The International Monetary Fund (IMF) has warned that the UK is unlikely to meet the growth forecasts predicted by the Government.
In its latest World Economic Outlook, the IMF lays out the prospect of a world economy divided starkly between the slow-growing West and the dynamic emerging economies of the East.
"The global recovery is proceeding better than expected but at varying speeds, tepidly in many advanced economies and solidly in most emerging and developing economies," it said.
"As high unemployment persists in advanced economies, a major concern is that temporary joblessness will turn into long-term unemployment."

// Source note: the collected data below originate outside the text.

DFT results

Within LAK, LiYGa4 (P-6m2) (r2SCAN lattice parameters and atomic positions) is found to have a (ρ₀λ)_a, constant mean free path of 91.3 ×10⁻¹⁶ Ω m², a ρλ along the c axis at constant λ of 126 ×10⁻¹⁶ Ω m² and a ρλ product (constant mean free path, from the direction-averaged conductivity) of 101 ×10⁻¹⁶ Ω m².
Within HSE06 on r2SCAN geometries, an O atom (neighbours Ga at 1.84 Å (which has 3 O), Ga at 1.85 Å (4 O), Zn at 1.96 Å (4 O); 3.06 Å from the defect) at an O vacancy (charge +1; the missing O was bonded to 2 Ga and 2 Zn; nearest metals Ga at 1.9 Å, Zn at 2.4 Å, Zn at 2.4 Å, Ga at 2.7 Å and Ga at 3.5 Å) in amorphous In-Ga-Zn-O (In:Ga:Zn = 1:3:6) (remark: a learned potential made the glass; this form is never the stable one in HSE06) is found to have a Ns↑ − Ns↓ in the atom's PAW sphere of 0.005 electrons and a p spin population ρp inside the atom's PAW sphere of 0.067 electrons.
the reaction CH3CH* + O* → CH3C* + OH* on the Mo(111) surface was studied in rev-vdW-DF2 (remark: this method missed its lab check), where its activation energy Ea (reference: reactants adsorbed separately) equals 0.73 eV.
The Ir_i defect in beta-Si3N4 (total magnetic moment 0 μB for q = -1 and 1 μB for q = -2) was studied in DD-r2SCAN (remark: one charge is never the lowest (negative U)), where its (-/2-) CTL above the VBM equals 5.62 eV and its (-/2-) CTL below the CBM equals 1.33 eV.
Within r2SCAN + T-matrix and Boltzmann transport, the H_O defect in corundum (Al2O3) (orientationally averaged, 1×10²⁰ cm⁻³ defects in the -1 charge state, H displaced on relaxation into an interstitial–vacancy-like pair, without phonon–carrier scattering) (remark: this method missed its lab check on dopants that give free carriers; the defect's scattering is probably a little low) is found to have a κph at 300 K for a 20 nm phonon-boundary scattering length of 10.9 W m-1 K-1, a κph at 300 K for a 100 nm phonon-boundary scattering length of 17.1 W m-1 K-1 and a κph at 300 K for a 1000 nm phonon-boundary scattering length of 24.8 W m-1 K-1.
Within optB88-vdW//r2SCAN+rVV10, MoF6 adsorbed on a full inhibitor layer of bis(dimethylamino)dimethylsilane (bound by SiMe2(NMe2)2 + H* → SiC4H12N* + C2H7N; 2.1 per nm²) on a-SiO2 with an OH site density of 4.1 sites/nm² (supercell area of 1.45 nm²) (remark: not checked against measurements; one patch of a glass that a learned potential made; the slab has a lower form) is found to have a molecular E_ads, negative for exothermic adsorption of -0.82 eV.
Within HSE06 ΔSCF on r2SCAN+rVV10 geometries, a Xe atom (no bond to the surface) of reacted XeF2 (split into Xe (with no bond to the surface) and 2 × F (on Hf)) on HfO2 (amorphous, 6.7 surface OH per nm²) (adsorbate coverage of 0.84 per nm²) (remark: not checked against measurements; one small patch, and a learned potential made the glass; other products may be lower) is found to have a ΔEB(Xe 3d5/2) relative to Xe bound to 2 F in XeF2(g) of -5.23 eV.
Within rev-vdW-DF2, the reaction Ru(C2H5)* + O* → Ru(CH3CH)* + OH* on the Ru(10-15) surface (remark: this method puts whole depositions too far uphill) is found to have a ΔrE for separately adsorbed species of 0.12 eV.
gaseous CoO(OH) (name: hydroxooxocobalt) was studied in r2SCAN-D4//ωB97X-D3(BJ) (remark: the triplet is spin-contaminated, so the true gap may differ much), where its ΔE(quintet → triplet) excluding zero-point energy equals 0.82 eV.
Within RPBE//rev-vdW-DF2, the loss of the CH3CH(CH2)CH3 ligand from Al(CH3CH(CH2)CH3)Cl2* to form AlCl2* and CH3CH(CH2)CH3* on the Al-terminated (110) surface of Al3Ta (remark: this method puts whole depositions too far uphill) is found to have a ΔrE for separately adsorbed species of 0.42 eV.
an H interstitial near the interface of pseudomorphic Al0.5Ga0.5N with GaN(0001) (2.4 Å into the Al0.5Ga0.5N from interface 1, the Ga face, (0001), of GaN against Al0.5Ga0.5N, bonded to 1 N at charge +1, bonded to 2 Al + 1 Ga at charge -1) was studied in HISS (remark: one site in one model; one charge is only metastable; its depth differs with its charge; the same calculation in HSE06 missed its lab check), where its Fermi level position above the GaN VBM where the stable charge state changes between +1 and 0 equals 4.24 eV.
An O atom (bonded to 3 In and 1 Zn; 2.76 Å from the defect) at an O vacancy (charge 0; the missing O was bonded to 2 In and 1 Zn; nearest metals Zn at 1.7 Å, In at 1.9 Å, In at 2.1 Å, In at 3.3 Å and Zn at 3.5 Å) in amorphous In-Ga-Zn oxide (In:Ga:Zn = 2:1:3) was studied in HSE06 on r2SCAN geometries (remark: such values missed their lab check; a learned potential made the glass; it may ionize in a larger cell), where its ¹⁷O quadrupole coupling constant (C_Q) equals 2.33 MHz.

The Fund said the UK would recover "moderately", though much less quickly than the Government has predicted. The IMF says the UK will grow by 1.3% this year and 2.5% next, which would actually take the UK higher in the league table of advanced economies. But the difference between the IMF's forecast and the Government's central projection of 3.25% growth has serious implications for unemployment and the public finances.
Indeed the IMF says that unemployment will increase to 8.3% this year compared to the current UK rate of 8% revealed yesterday. The IMF's forecasts for world growth this year have been raised by 0.3%, to 4.2%. However there is a huge disparity between the established economies and the likes of China and India. While the US will grow by a relatively healthy 3.1% this year and 2.6% next, the eurozone is stuck on 1% and 1.5% and Japan on 1.9% and 2%.
By contrast, India will grow by over 8% this year and next and China 10% in 2010 and 9.9% in 2011 it forecast.
Echoing its previous views, the IMF again called for rapid action to rein in spiralling government deficits: "In many advanced economies, there is a pressing need to design and communicate credible medium-term fiscal consolidation strategies.
"If macroeconomic developments proceed as expected, most advanced economies should embark on fiscal consolidation in 2011."